Both players competed on a high level in the opening five rounds to arrange the expected semi-final clash, eight months after competing for the title in Paris. Novak was powerless in that one, experiencing his worst defeat in the Major finals and looking good to give Rafa a run for his money this time around.
Nadal defeated Djokovic in three sets in the Rome final a few weeks earlier, but he knew this would be a much more challenging task. Speaking about world no. 1, Nadal said it would have been better if they met in the title clash, as one of them still has to face another formidable rival two days later in the big final.
Rafa reminded that he knows Novak very well and that anything can happen in their duels. Leaving his incredible results at Roland Garros in the past, Nadal understood how important the encounter is for both of them, repeating it's a wide-open chase and never taking the status of the favorite, despite winning 13 Parisian titles.
As we all know, Nadal would suffer his third Roland Garros loss, losing to Djokovic in four sets after grueling four hours and 11 minutes to lose the beloved trophy for the first time since 2016.

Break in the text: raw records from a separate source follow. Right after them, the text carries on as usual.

Computed values

According to DFT-r2SCAN, a Zn atom (bonded to 3 O; to 4 O without the defect; 2.64 Å from the defect) at interstitial H (charge -1; as a hydroxyl; nearest metals Zn at 2.6 Å, In at 2.7 Å, Ga at 2.7 Å, Zn at 2.8 Å and Ga at 2.9 Å) in amorphous InGaZnO4 of low density (4.75 g/cm³) (remark: such values missed their lab check; a learned potential made the glass; metals trap two of the electrons, and in HSE06 such forms are almost never as stable as charge +1; includes a lasting rearrangement of the glass; the sign means little, as η is near 1) has a C_Q (e²qQ/h) of ⁶⁷Zn of -21.9 MHz and an asymmetry parameter η of the electric field gradient tensor of 0.97.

Computed values

[r2SCAN + spin-orbit coupling] K3As (P63/mmc) (remark: The undoped crystal's own electrons and holes change the coefficient by 10 μV/K or more up to 10¹⁹ per cm³ at 600 K and up to 10²⁰ at 900 K, and the second set's often at heavier doping and lower temperature too. Those values, of which some even have their sign reversed, hang on the gap, and on giving electrons and holes the same relaxation time. r2SCAN usually makes a gap too narrow. HSE06 gives these bands a gap of 0.71 eV; The holes are so heavy that they may hop rather than move in bands, which the calculation assumes): undoped carriers of each sign (600 K) = 7.6e+17 per cm³, undoped carriers of each sign (900 K) = 7e+18 per cm³
[r²SCAN] BaAgF5 (P-1): strongest infrared line = 566 cm-1, strongest infrared line's intensity = 276 km/mol, total infrared intensity = 1277 km/mol, highest polar longitudinal frequency = 617 cm-1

First-principles data

- tetragonal CrB (space group I41/amd): DFT (PBEsol) atomic volume 8.1 Å^3/atom [observed: CrB (Cmcm): volume 8.50 Å³/atom (diffraction)]
- orthorhombic MoP2 (space group Cmc2_1, orthorhombic): SevenNet-l3i5 (machine-learned potential) atomic volume 14.9 Å^3/atom
- hexagonal WTiC2 (space group P-6m2, hexagonal): SevenNet-0 (machine-learned potential) atomic volume 12.2 Å^3/atom
- rhombohedral InScZnO4 (space group R3m, rhombohedral): DFT (PBEsol) atomic volume 12.5 Å^3/atom
- Cu4OSe (space group P-43m): DFT (PBEsol) atomic volume 17.0 Å^3/atom
- orthorhombic FeCoPt2 (space group Pmmm, orthorhombic): EAM (force field) atomic volume 12.8 Å^3/atom
- monoclinic Pd3PtGe2Si2 (space group Pm, monoclinic): DFT (PBEsol) atomic volume 15.3 Å^3/atom
- monoclinic InB3N4 (space group Pm, monoclinic): DFT (PBEsol) atomic volume 8.6 Å^3/atom
- monoclinic Al2Ga2P3As (space group Cm, monoclinic): DFT-LDA atomic volume 20.6 Å^3/atom
- MgZnGe4O10 (space group Amm2): DFT (PBE) atomic volume 11.1 Å^3/atom
- R8 Sn (space group R-3, rhombohedral): DFT (PBEsol) atomic volume 30.2 Å^3/atom [observed: Sn (I41/amd): volume 27.06 Å³/atom (298 K, diffraction)]
- monoclinic ordered MoS1.5Se0.5 (space group P2_1/m, monoclinic): optB88-vdW atomic volume 19.3 Å^3/atom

Simulation summary

CaMgPb2P4 (I-4, #82), 1 + 1 superlattice | TASK | hole mass (harmonic mean over directions): 0.486 m_e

Formula, Case, Functional, Remark, D_0 [eV]
RuO₂I₂ → RuOI₂ + O (gas phase), -, PBE0-D3(BJ)//ωB97X-D3(BJ), not checked against measurements; a ground state's spin is unsure, 3.97
gas-phase dissociation AlMeF2 → AlMeF + F, -, ωB97M-V//ωB97X-D3(BJ), not checked against measurements, 6.83
gas-phase dissociation SnMe2Et → SnMeEt + CH3, -, PBE0-D3(BJ)//ωB97X-D3(BJ), not checked against measurements, 1.70
Pd + CO dissociation channel of the isolated Pd(CO) molecule, -, CCSD(T)//ωB97X-D3(BJ), not checked against measurements, 1.87
vapor-phase SbCl₃(PH₃) splitting into neutral SbCl₃ and PH₃ fragments, -, PBE0-D3(BJ)//ωB97X-D3(BJ), not checked against measurements, 0.21
gas-phase dedimerization of (MgBr₂)2 to 2 MgBr₂, -, ωB97M-V//ωB97X-D3(BJ), not checked against measurements, 1.61
Co + SiCl₃ dissociation channel of the isolated Co(SiCl₃) molecule, -, PBE0-D3(BJ)//ωB97X-D3(BJ), not checked against measurements, 2.59
gas-phase dissociation Ta(tBu)Cl4 → Ta(tBu)Cl3 + Cl, -, PBE0-D3(BJ)//ωB97X-D3(BJ), not checked against measurements, 3.67
BHBr → BH + Br (gas phase), -, CCSD(T)//ωB97X-D3(BJ), not checked against measurements, 3.49
gas-phase dissociation SiEt2Cl → SiEt2 + Cl, -, B2GP-PLYP-D3(BJ)//ωB97X-D3(BJ), not checked against measurements, 3.84
vapor-phase C₂F₅CN splitting into neutral C₂F₅ and CN fragments, parent molecule: pentafluoropropionitrile, PBE0-D3(BJ)//ωB97X-D3(BJ), not checked against measurements, 4.74
gas-phase dissociation tBu → Me2C=CH2 + H, parent molecule: tert-butyl radical, B2GP-PLYP-D3(BJ)//ωB97X-D3(BJ), not checked against measurements, 1.48
the gas-phase dissociation AsO(OH)2 → As(OH)2 + O, -, r²SCAN-D4//ωB97X-D3(BJ), not checked against measurements, 3.81
the gas-phase dissociation SiCl2(SH) → SiCl2 + SH, -, ωB97M-V//ωB97X-D3(BJ), not checked against measurements, 1.87
the gas-phase dissociation MgCp(NHMe) → MgCp + NHMe, -, PBE0-D3(BJ)//ωB97X-D3(BJ), not checked against measurements, 2.94
vapor-phase WF₄(NH₂) splitting into neutral WF₄ and NH₂ fragments, -, PBE0-D3(BJ)//ωB97X-D3(BJ), not checked against measurements, 3.71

DFT results

the Y-Mg-Rh compound Y$_6$Mg$_{23}$Rh in Fm$\bar{3}$m, No. 225 was studied in r²SCAN, where its modulus of rigidity equals 20.3 GPa, its Young's modulus of elasticity equals 52.7 GPa, its Poisson ratio equals 0.30, its theoretical density equals 2.72 g/cm3, its bulk modulus equals 43.2 GPa and its universal anisotropic index equals 2.3.

Mg$_2$SiTe$_4$ in Pnma, No. 62 was studied in r2SCAN+rVV10, where its mean Bader effective charge Q$_B$ of Mg equals 1.64 e, its mean Bader effective charge Q$_B$ of Si equals 0.93 e and its mean Bader effective charge Q$_B$ of Te equals -1.05 e.

C$_2$H$_7$GdO$_8$S in P$\bar{1}$, No. 2 was studied in r2SCAN+rVV10, where its m$_e$* at 8° from b equals 25 m₀.

the Fe-Ni compound FeNi in C2/m, No. 12 was studied in r²SCAN, where its principal component of the electric field gradient at the iron site equals 1.30 ×10²¹ V/m², its η of the EFG at Fe equals 0.73, its principal component of the electric field gradient at the nickel site equals 1.47 ×10²¹ V/m², its η of the EFG at Ni equals 0.51, its Ni quadrupolar coupling magnitude equals 5.78 MHz and its highest Ni NQR frequency equals 3.01 MHz.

Computed values

Task: estimate the DFT-LDA result for CdGa2Bi2 (Cmmm, no. 65) (cell parameters taken from CdAl2Bi2).
Answer: D(E) averaged from about 0.2 eV below to about 0.2 eV above E_F 0.497 states/eV per atom

Task: estimate the r2SCAN meta-GGA result for Ge9SnSi2 (Cm, no. 8) (under uniaxial strain of +3% in the [010] direction).
Answer: maximum first-shell bond length around tin 2.611 Å and mean lateral strain ε_lat -0.521 %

DFT results

Within MACE-MPA-0 (machine-learned potential), Mg2CuZnO4 (P4mm, #99) is found to have a bulk elastic modulus of 160 GPa.
Within PBEsol, ordered Rb0.4K0.6Cl (C2/m, #12) (-2% biaxial strain in the (001) plane) is found to have an average electron effective mass of 0.37 m_0.
wurtzite BN (-3% uniaxial strain along [11-20]) was studied in HSE06@PBE, where its calculated smallest valence-to-conduction band gap at the same k-point equals 9.731 eV. As measured, BN (hexagonal (h-BN), P63/mmc) has a smallest direct gap of 6.45 eV (film, doped, 300 K, photocurrent excitation spectroscopy).
Within PBE, a 2D slab of ZrS2 (+4% uniaxial strain along a shortest lattice vector) is found to have a calculated band gap of 1.23 eV.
Calculated properties

Task: estimate the r2SCAN result for a Si_Al center (site 3 of 3) in Al3GaMg2O8 (P1, No. 1) (1 in 6).
Answer: lattice constant a 3.099 Å, lattice constant b 5.366 Å, lattice constant c 8.699 Å, mean distance from the doped site to its 6 nearest neighbours 1.901 Å and change in volume per atom 1.298 %

Task: estimate the r2SCAN result for an O_N center in lithium nitride hydride (C2/c, No. 15) (1 in 4).
Answer: net spin moment of the cell 1 μB and largest spin moment on one atom 0.024 μB

Q: What does PET-OMAD-S (machine-learned potential) give for Mo2WTa2 (Fmmm, No. 69)?
A: The shear modulus (Hill average) is 72.44 GPa, the Young's modulus (Hill average) is 196.6 GPa, the Poisson's ratio (Hill average) is 0.357, the longitudinal speed of sound in a polycrystal is 4.648 km/s, the transverse speed of sound in a polycrystal is 2.194 km/s and the elastic Debye temperature is 290.0 K.

Task: estimate the PBE result for the AlZn(11-20) surface (R-3m, No. 166) (5.7 Å film).
Answer: surface energy 0.81 J/m2

Task: estimate the PBE result for the GeSiO4(100) surface (Cmmm, No. 65) (9.2 Å film).
Answer: mean distance to the nearest neighbour 1.784 Å, distance between the film's outermost nuclei 8.650 Å and shortest distance between two atoms 1.708 Å

Q: What does r2SCAN give for As substituting for Si (site 1 of 8) in HfW2TiSi4 (Pm) (1 in 16)?
A: The lattice constant a is 6.096 Å, the lattice constant b is 4.048 Å, the lattice constant c is 9.774 Å, the mean distance from the doped site to its 9 nearest neighbours is 2.657 Å and the change in volume per atom is 0.659 %.

Q: What does HSE06@PBE give for a sheet of Mo2S3Se (P21/m) (1 layer) (remark: doubtful)?
A: The ionization energy is 6.10 eV.

Q: What does PBEsol give for a (001)-oriented slab of CoFe2O3 (about 13 Å thick, with Sn for the outermost Fe)?
A: The density of states within about 0.2 eV of the Fermi level is 0.464 states/eV per atom, the spin polarisation near the Fermi level is -77.07 % and the largest spin moment on one atom is 3.639 μB.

Calculated properties

1. HgP2 (P43212), (001) surface, 9.8 Å film: DFT-LDA (remark: doubtful: it includes the strain energy of another functional's geometry) surface energy 0.56 J/m2
2. Cr2PdTe6 (P-31m, trigonal): MACE-MPA-0 (machine-learned potential) (remark: doubtful: it includes the strain energy of another functional's geometry) formation energy -0.24 eV/atom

Simulation summary

With PET-OMAD-S (machine-learned potential), we obtain for tetragonal Ca₄CCl₄ in I4/mmm a lowest zone-center optical phonon frequency (negative if imaginary) of 48.02 cm^-1.

Calculations on tetragonal La₂MnHfO₆ in P4/mmm with MACE-MPA-0 (machine-learned potential) yield a lowest zone-center optical phonon frequency (negative if imaginary) of -118.5 cm^-1.

With PBE, we obtain for orthorhombic GaTa in Cmmm (+1.5% uniaxial strain along [010]) a lowest zone-center optical phonon frequency (negative if imaginary) of 20.73 cm^-1.

Calculations on orthorhombic YHfCo₁₁ in Imm2 with PET-OMat-S (machine-learned potential) yield a lowest zone-center optical phonon frequency (negative if imaginary) of 83.72 cm^-1.

Calculations on In2GaTlSb4 in Pm with PET-OMat-S (machine-learned potential) yield a lowest zone-center optical phonon frequency (negative if imaginary) of 25.38 cm^-1.

With PET-OMAD-S (machine-learned potential), we obtain for cubic Pt₂ZnSn in F4̄3m a lowest zone-center optical phonon frequency (negative if imaginary) of 94.25 cm^-1.

Calculations on fluorite-type cobalt disilicide (-3% biaxial strain in the (001) plane) with SevenNet-0 (machine-learned potential) yield a lowest zone-center optical phonon frequency (negative if imaginary) of 193.3 cm^-1.

With PET-OMat-S (machine-learned potential), we obtain for Cs4BiNbCl12 in R-3m a lowest zone-center optical phonon frequency (negative if imaginary) of -32.22 cm^-1.

With SevenNet-0 (machine-learned potential), we obtain for K2TiWO6 in Amm2 a lowest zone-center optical phonon frequency (negative if imaginary) of 81.03 cm^-1.

Calculations on trigonal ordered In₀.₅Ga₀.₅Se in P3̄m1 (-1.2% biaxial strain in the (0001) plane) with PET-OMAD-S+D3(BJ) (machine-learned potential) yield a lowest zone-center optical phonon frequency (negative if imaginary) of 21.49 cm^-1.

With PBE, we obtain for trigonal K₂PdC₂ in P3̄m1 (-1.2% uniaxial strain along [0001]) a lowest zone-center optical phonon frequency (negative if imaginary) of 53.02 cm^-1.

Calculations on rhombohedral Cs₂LiLuCl₆ in R3̄m with SevenNet-l3i5 (machine-learned potential) yield a lowest zone-center optical phonon frequency (negative if imaginary) of 26.59 cm^-1.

Rafael Nadal would have loved to face Novak Djokovic in the Roland Garros final.
"I would have preferred to face Novak in the final, mainly because you are already in the title match.
In the semis, you have one more encounter after that en route to the title. Even if you win the semis, you still have to produce another triumph to get the trophy. Novak is a formidable opponent, and if you beat him, you have to face another rival from the top.
Novak and I know each other well. In this type of match, anything can happen. Whoever brings the better tennis will have bigger chances to win. It's a crucial encounter for both of us, and the most significant difference is that it's only the semis; the winner still has a lot to do after that.
My numbers here in Paris are staggering, but I can not think about them right now. It's time to be happy today, as I beat a tough rival and played my best tennis in crucial moments; that gives me confidence," Rafael Nadal said.